Go through the following data and transcribe exactly the stretch of lines from the one holding "Calculations on CoAl2O4" to the one holding "Calculations on ordered Mg0.25Cd0.5Zn0.25Te", both included.

(Stored entries)
- Opening Delimiter -

First-principles data

With MACE-MPA-0 (machine-learned potential), we obtain for Ni2AsBr (space group P-4m2) (+3.6% uniaxial strain along [100], other dimensions held) an energy relative to the unstrained cell of 5.102 meV/atom and a uniaxial stress, positive in tension of 2.321 GPa.
With MEAM (force field), we obtain for wurtzite AlN (space group No. 186) (+0.8% biaxial strain in the (10-10) plane) an energy relative to the unstrained cell of 1.252 meV/atom and a mean in-plane stress, positive in tension of 2.397 GPa.
With GGA-PBEsol, we obtain for MnFe5 (space group P-3m1) (+1.5% biaxial strain in the (0001) plane, other dimensions held) (remark: doubtful) an energy relative to the unstrained cell of 8.178 meV/atom.
With CHGNet 0.3.0 (machine-learned potential), we obtain for GaV4S8 (space group No. 216) (+2.4% uniaxial strain along [001], other dimensions held) an energy relative to the unstrained cell of 2.317 meV/atom and a uniaxial stress, positive in tension of 1.696 GPa.
Calculations on Pb3GeSn2 (space group No. 44) (+3% biaxial strain in the (010) plane) with r2SCAN meta-GGA (remark: doubtful) yield an energy relative to the unstrained cell of 13.62 meV/atom.
Calculations on an atomically thin sheet of MoS2 (+1% biaxial strain in its plane) with non-SCC DFTB+LJ (tight binding) yield an energy relative to the unstrained cell of 4.041 meV/atom and a mean in-plane stress, positive in tension of 2.068 N/m.
With r2SCAN meta-GGA, we obtain for RhRu11 (space group No. 38) (+2.4% biaxial strain in the (010) plane) (remark: doubtful) an energy relative to the unstrained cell of 32.53 meV/atom.
With GFN1-xTB (tight binding), we obtain for Ga4SbAs3 (space group P-43m) (+3% uniaxial strain along [110], other dimensions held) an energy relative to the unstrained cell of 6.380 meV/atom and a uniaxial stress, positive in tension of 2.627 GPa.
With CHGNet 0.3.0 (machine-learned potential), we obtain for InGaPSb (space group Pmm2) (+2% biaxial strain in the (001) plane, other dimensions held) (remark: doubtful: it relaxed to a cell whose proportions differ from the given one's by over 8%) an energy relative to the unstrained cell of 5.020 meV/atom and a mean in-plane stress, positive in tension of 1.438 GPa.
Calculations on ordered Cd0.5Zn0.5S (space group No. 156) (+1% biaxial strain in the (10-10) plane) with Stillinger-Weber (force field) yield an energy relative to the unstrained cell of 1.974 meV/atom and a mean in-plane stress, positive in tension of 1.398 GPa.
Calculations on CoAl2O4 (space group Fd-3m) (-3.6% uniaxial strain along [110]) with PET-OMat-S (machine-learned potential) yield an energy relative to the unstrained cell of 9.972 meV/atom and a uniaxial stress, positive in tension of -9.613 GPa.
Calculations on ordered In0.75Ga0.25Sb (space group No. 160) (+2.25% uniaxial strain along [0001], other dimensions held) with PET-MAD-S 1.6 (machine-learned potential) yield an energy relative to the unstrained cell of 4.291 meV/atom and a uniaxial stress, positive in tension of 1.825 GPa.
With r2SCAN meta-GGA, we obtain for rock-salt CsF (space group Fm-3m) (+1% biaxial strain in the (001) plane) an energy relative to the unstrained cell of 0.576 meV/atom and a mean in-plane stress, positive in tension of 0.544 GPa.
Calculations on ZnCdSn2O6 (space group R3) (+3.6% uniaxial strain along [0001]) with DFT-LDA yield an energy relative to the unstrained cell of 6.501 meV/atom and a uniaxial stress, positive in tension of 5.204 GPa.
Calculations on ordered In0.5Ga0.5S0.5Se0.5 (space group No. 156) (-1.2% biaxial strain in the (0001) plane) with PBE+D3(BJ) yield an energy relative to the unstrained cell of 2.283 meV/atom and a mean in-plane stress, positive in tension of -1.212 GPa.
Calculations on ordered Mg0.25Cd0.5Zn0.25Te (space group No. 8) (+1% uniaxial strain along [001], other dimensions held) with MACE-MPA-0+D3(BJ) (machine-learned potential) yield an energy relative to the unstrained cell of 0.669 meV/atom and a uniaxial stress, positive in tension of 0.642 GPa.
Cs2HPO3 [Pnma, orthorhombic] was studied in r2SCAN shifted to the HSE06 gap, where its refractive index at 589 nm for light polarized along a equals 1.62, its refractive index along the b axis at 589 nm equals 1.61 and its refractive index along the c axis at 589 nm equals 1.61.
Within r2SCAN+rVV10, KLiIn2Br8 [I-4m2, tetragonal] is found to have an average electron effective mass of 0.42 mₑ.
V2Pd2C [R-3m, rhombohedral] was studied in DFT (r2SCAN), where its modulus of rigidity equals 79.8 GPa, its modulus of elasticity equals 212 GPa, its Poisson's ratio equals 0.33, its D_calc equals 8.78 g/cm^3, its inverse volume compressibility equals 203 GPa and its A^U equals 0.42.
Ni2Pt6Al [P42/mnm, tetragonal] was studied in DFT (r2SCAN), where its N(E_F) equals 0.64 per eV per atom.
ZrCu7Al5 [Imm2, orthorhombic] was studied in DFT (r2SCAN) (remark: metallic, and in good metals electrons carry most of the heat), where its bulk-to-shear modulus ratio equals 1.64, its longitudinal sound velocity equals 6.35 km s⁻¹, its shear-wave speed c_s equals 3.69 km s⁻¹, its average acoustic velocity equals 4.09 km s⁻¹, its Debye temperature equals 511 K and its minimum lattice thermal conductivity equals 1.3 W/m·K.
Within DFT (r2SCAN), La6NiGe2S14 [P3] is found to have a magnetic moment on the nickel atom of 1.45 Bohr magnetons.
Within r2SCAN+U, La2Mo2O7 [I41/a] is found to have a μ_0M_s of 0.31 T.
Within DFT (r2SCAN), Ag6CrF12 [R-3] is found to have a total magnetic moment per atom of 0.00 μ_B/atom.
Na2SrU2O7 [I4/mmm] was studied in r2SCAN+U, where its magnitude of m_s(U) with SOC equals 0.81 Bohr magnetons.
Within DFT (r2SCAN), HfRhPt6 [P4/mmm] is found to have a Hf 5d electron count per atom (filled states) of 2.9, a barycentre of the filled part of the Hf 5d band referenced to the Fermi energy of -3.89 eV, a Rh 4d electron count per atom (filled states) of 8.2, a barycentre of the filled part of the Rh 4d band referenced to the Fermi energy of -2.39 eV, a Pt 5d electron count per atom (filled states) of 8.9 and a barycentre of the filled part of the Pt 5d band referenced to the Fermi energy of -3.58 eV.
Within r2SCAN+rVV10, Ba2MnSe3 [Cmcm, orthorhombic] is found to have a Ba 5p electron count per atom (filled states) of 6.0, a Ba 5p-band center vs. VBM (occupied states) of -12.40 eV, a Mn 3d electron count per atom (filled states) of 5.4, a Mn 3d-band center vs. VBM (occupied states) of -2.48 eV, a Se 4p electron count per atom (filled states) of 5.3 and a Se 4p-band center vs. VBM (occupied states) of -1.62 eV.
C8H7CoNO5 [P-1, triclinic] was studied in r2SCAN+rVV10, where its formation energy per atom equals -0.55 eV per atom.
Ni8Ge2P [Immm] was studied in DFT (r2SCAN), where its spectral width of the hyperbolic regime equals 0.00 eV and its average imaginary part of the interband relative permittivity (800–2500 nm) equals 42.
Ni8ZnSn2 [Immm, orthorhombic] was studied in DFT (r2SCAN), where its Ni 3d electron count per atom (filled states) equals 8.9, its barycentre of the filled part of the Ni 3d band referenced to the Fermi energy equals -1.87 eV, its Zn 3d electron count per atom (filled states) equals 10, its barycentre of the filled part of the Zn 3d band referenced to the Fermi energy equals -7.29 eV, its Sn 5s electron count per atom (filled states) equals 1.5 and its barycentre of the filled part of the Sn 5s band referenced to the Fermi energy equals -8.36 eV.
Sc3Rh2In4 [P-6, hexagonal] was studied in DFT (r2SCAN), where its electric field gradient (EFG) V_zz at scandium nuclei equals 1.40 ×10²¹ V/m², its EFG asymmetry parameter η at the Sc site equals 0.18, its abs(C_Q) for Sc equals 7.47 MHz and its highest-frequency Sc NQR line equals 1.59 MHz.
PbPtO2 [Imma, orthorhombic] was studied in r2SCAN + spin-orbit coupling, where its spin splitting of the valence band equals 0.00 meV, its linear-in-k valence-band spin-splitting parameter equals 0.00 eV Å, its spin splitting of the conduction band equals 0.00 meV and its spin-splitting strength α in the conduction band equals 0.00 eV Å.
Within r2SCAN+rVV10, Na3BiNp2Se6 [C2/m, monoclinic] is found to have a formation energy per atom of -1.44 eV per atom.
C5H11O6P [P-1] was studied in r2SCAN+rVV10, where its second-order elastic constant C11 equals 24.0 GPa, its second-order elastic constant C12 equals 9.7 GPa, its second-order elastic constant C13 equals 11.2 GPa, its second-order elastic constant C22 equals 17.6 GPa, its second-order elastic constant C23 equals 11.1 GPa and its second-order elastic constant C33 equals 24.1 GPa.
Within DFT (r2SCAN), BaMg2Cu [Cmcm, orthorhombic] is found to have an imaginary part of the interband dielectric function at 3 eV of 6.0 and an imaginary part of the interband dielectric function at 5 eV of 2.6.
Sc8MgIr2 [C2/m, monoclinic] was studied in DFT (r2SCAN), where its second-order elastic constant C44 equals 35.3 GPa, its second-order elastic constant C55 equals 23.3 GPa, its second-order elastic constant C66 equals 36.8 GPa, its second-order elastic constant C15 equals -1.6 GPa, its second-order elastic constant C25 equals -3.5 GPa and its second-order elastic constant C35 equals 8.6 GPa.
Within r2SCAN + spin-orbit coupling, Cs2KBi2Br9 [P-3m1] is found to have a spin splitting of the valence band of 0.00 meV, a linear-in-k valence-band spin-splitting parameter of 0.00 eV Å, a spin splitting of the conduction band of 0.00 meV and a spin-splitting strength α in the conduction band of 0.00 eV Å.
Sc2AuSe [R-3m, rhombohedral] was studied in DFT (r2SCAN), where its N_3d(E_F) of Sc in states/(eV·Sc atom) equals 0.69, its N_5d(E_F) of Au in states/(eV·Au atom) equals 0.045 and its N_4p(E_F) of Se in states/(eV·Se atom) equals 0.071.
Within DFT (r2SCAN), VCoP2 [Pmc21, orthorhombic] is found to have a cell volume per atom of 12.3 Å3/atom.
Within DFT (r2SCAN), MgPd6Ag2 [P42/mnm] is found to have a R at λ = 450 nm of 55 %, a R at λ = 550 nm of 61 %, a R at λ = 633 nm of 64 % and a R at λ = 650 nm of 64 %.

RuGe₂ (space group Fm3̄m), on the lattice of RuCu2 / GGA-PBEsol (remark: doubtful) / mean magnitude of the group velocity on the Fermi surface: 4.997 10⁵ m/s
Al₂TaBiO₈ (space group P2) / r2SCAN+rVV10 (remark: doubtful) / directional harmonic mean hole mass ⟨1/mh*⟩⁻¹: 2.172 m_0
ScAl5N6 (space group C2/m), -1% uniaxial strain along [010] / HSE / calculated smallest valence-to-conduction band gap at the same k-point: 4.712 eV
double perovskite LiSr₂ReO₆ (space group Fm3̄m), +1% uniaxial strain along [111] / r²SCAN / mean atomic volume: 12.2 Å3/atom
ordered InGa₀.₅Al₀.₅O₃ (space group R3) / SevenNet-l3i5 (machine-learned potential) / elastic tensor component C44: 70.33 GPa / Hill-averaged Poisson ratio: 0.315 / vL (polycrystal): 6.756 km/s / transverse sound velocity vt of the polycrystalline aggregate: 3.514 km/s / ΘD (elastic): 522.5 K
CaCN₂ (calcium cyanamide) (space group R3̄m), -0.5% biaxial strain in the (0001) plane / r²SCAN / calculated smallest valence-to-conduction band gap at the same k-point: 4.805 eV
Mn₃PtN (space group P4̄m2) / GGA-PBEsol / mean density of states in a window of roughly ±0.4 eV centred on EF: 0.819 states/eV per atom / maximum site-projected spin moment: 2.816 μB
Bi (space group P4/nmm), at 0.5 GPa / SCAN (remark: doubtful) / mean atomic volume: 33.7 Å3/atom; vs experiment: Bi (R-3m) at ambient pressure: volume = 35.39 Å³/atom (diffraction)
InGaAlSb₃ (space group P3m1) / GGA-PBEsol (remark: without LO-TO splitting) / maximum zone-center phonon frequency (no LO-TO splitting): 302 1/cm
SnS₂ (tin disulfide) (space group Fd3̄m) / r²SCAN / mean atomic volume: 23.7 Å3/atom
Ba₂LaAg₅S₆ (space group C2/m), -2.4% biaxial strain in the (001) plane / GGA-PBEsol / mean atomic volume: 22.2 Å3/atom; vs experiment: unstrained Ba2LaAg5S6 (C2/m): volume = 23.47 Å³/atom (diffraction)
Cs₂TeI₆ (cesium tellurium iodide) (space group Fm3̄m) / GGA-PBE / mean atomic volume: 49.0 Å3/atom
ordered Ga₀.₇₅Al₀.₂₅P₀.₂₅As₀.₇₅ (space group Cm) / PET-OMAD-S (machine-learned potential) / heat of formation: -0.36 eV per atom
Si₂CGe (space group P3m1), +1% biaxial strain in the (0001) plane / PW91 / mean density of states in a window of roughly ±0.2 eV centred on EF: 0.127 states/eV per atom
KCl (potassium chloride), at 4 GPa / optB88-vdW (remark: without LO-TO splitting) / maximum zone-center phonon frequency (no LO-TO splitting): 200 1/cm; vs experiment: KCl (Fm-3m) at ambient pressure: highest zone-centre phonon = 145.4 cm⁻¹
ordered BaTi₀.₅Hf₀.₅O₃ (space group P4/mmm), at 4 GPa / MACE-MPA-0 (machine-learned potential) / mean atomic volume: 13.7 Å3/atom
Co3Ni3Cu2 (space group Pmm2), -1% biaxial strain in the (100) plane / EAM (force field) / strain-induced change in total energy: 2.260 meV per atom / mean biaxial stress (tension positive): -3.271 GPa
GeSi5N8 (space group Pm), +1.5% uniaxial strain along [010] / GFN1-xTB (tight binding) / mean atomic volume: 11.7 Å3/atom
Co₃Ni₂Pd (space group P3̄m1) / GGA-PBE / total magnetic moment per atom: 1.13 Bohr magnetons per atom
Ca₂In₃As₃ (space group P4mm), +1% uniaxial strain along [110], other dimensions held / GGA-PBEsol / mean density of states in a window of roughly ±0.2 eV centred on EF: 0.287 states/eV per atom / strain-induced change in total energy: 0.570 meV per atom / uniaxial stress (tension positive): 0.773 GPa
Ag₃CuIn₈ (space group C222), -2.4% uniaxial strain along [100] / GGA-PBE / mean density of states in a window of roughly ±0.4 eV centred on EF: 0.401 states/eV per atom / uniaxial stress (tension positive): -0.559 GPa
TiNiSi2 (space group P4/mmm), +3% biaxial strain in the (001) plane, other dimensions held / LDA / lowest optical phonon frequency at Γ (imaginary shown as negative): 67.38 1/cm
FeAl₂F₉ (space group P3̄m1), -1% biaxial strain in the (0001) plane / GGA-PBE / mean atomic volume: 13.0 Å3/atom
In2AlSb3 (space group P3m1), +1% uniaxial strain along [11-20] / LDA / strain-induced change in total energy: 0.506 meV per atom / uniaxial stress (tension positive): 0.660 GPa
CdI2-type hafnium diselenide, -3% biaxial strain in the (0001) plane / PET-MAD-S 1.6+D3(BJ) (machine-learned potential) / mean atomic volume: 23.8 Å3/atom
PtCdS₂ (space group P4/mmm) / GGA-PBEsol (remark: without LO-TO splitting) / maximum zone-center phonon frequency (no LO-TO splitting): 297 1/cm
CsCl-type IrAl / LAK (remark: without LO-TO splitting) / maximum zone-center phonon frequency (no LO-TO splitting): 297 1/cm
Tl₄As₃ (space group R3̄m) / PET-OMat-S (machine-learned potential) / elastic tensor component C44: 9.79 GPa / Hill-averaged Poisson ratio: 0.373 / vL (polycrystal): 2.168 km/s / transverse sound velocity vt of the polycrystalline aggregate: 0.974 km/s / ΘD (elastic): 108.2 K
SnAs2Te4 (space group I-4m2) / PET-OMAD-S (machine-learned potential) / mean atomic volume: 28.9 Å3/atom
Li₂ZnSnS₄ (space group Pmn2₁) / SCAN (remark: doubtful: it includes the strain energy of another functional's geometry) / E − E(I4̄): 5.31 meV per atom
Na₃AsS₄ (sodium thioarsenate) (space group P4̄2₁c), +2.4% biaxial strain in the (100) plane / GGA-PBE / strain-induced change in total energy: 2.928 meV per atom / mean biaxial stress (tension positive): 0.991 GPa
PbSnBr₄ (space group P4/nmm) / LDA (remark: doubtful: it includes the strain energy of another functional's geometry) / heat of formation: -0.92 eV per atom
* Li/In co-substituted wurtzite ZnO with cation-site fractions of 8.33% Li and 8.33% In, stress-free, one quasi-random Zn40Li4In4O48 cell: r2SCAN+rVV10 average effective coordination number of O 4.0, average first-shell bond length of O 1.977 Å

- Closing Delimiter -

§ **Solved exercise**
Calculations on CoAl2O4 (space group Fd-3m) (-3.6% uniaxial strain along [110]) with PET-OMat-S (machine-learned potential) yield an energy relative to the unstrained cell of 9.972 meV/atom and a uniaxial stress, positive in tension of -9.613 GPa.
Calculations on ordered In0.75Ga0.25Sb (space group No. 160) (+2.25% uniaxial strain along [0001], other dimensions held) with PET-MAD-S 1.6 (machine-learned potential) yield an energy relative to the unstrained cell of 4.291 meV/atom and a uniaxial stress, positive in tension of 1.825 GPa.
With r2SCAN meta-GGA, we obtain for rock-salt CsF (space group Fm-3m) (+1% biaxial strain in the (001) plane) an energy relative to the unstrained cell of 0.576 meV/atom and a mean in-plane stress, positive in tension of 0.544 GPa.
Calculations on ZnCdSn2O6 (space group R3) (+3.6% uniaxial strain along [0001]) with DFT-LDA yield an energy relative to the unstrained cell of 6.501 meV/atom and a uniaxial stress, positive in tension of 5.204 GPa.
Calculations on ordered In0.5Ga0.5S0.5Se0.5 (space group No. 156) (-1.2% biaxial strain in the (0001) plane) with PBE+D3(BJ) yield an energy relative to the unstrained cell of 2.283 meV/atom and a mean in-plane stress, positive in tension of -1.212 GPa.
Calculations on ordered Mg0.25Cd0.5Zn0.25Te (space group No. 8) (+1% uniaxial strain along [001], other dimensions held) with MACE-MPA-0+D3(BJ) (machine-learned potential) yield an energy relative to the unstrained cell of 0.669 meV/atom and a uniaxial stress, positive in tension of 0.642 GPa.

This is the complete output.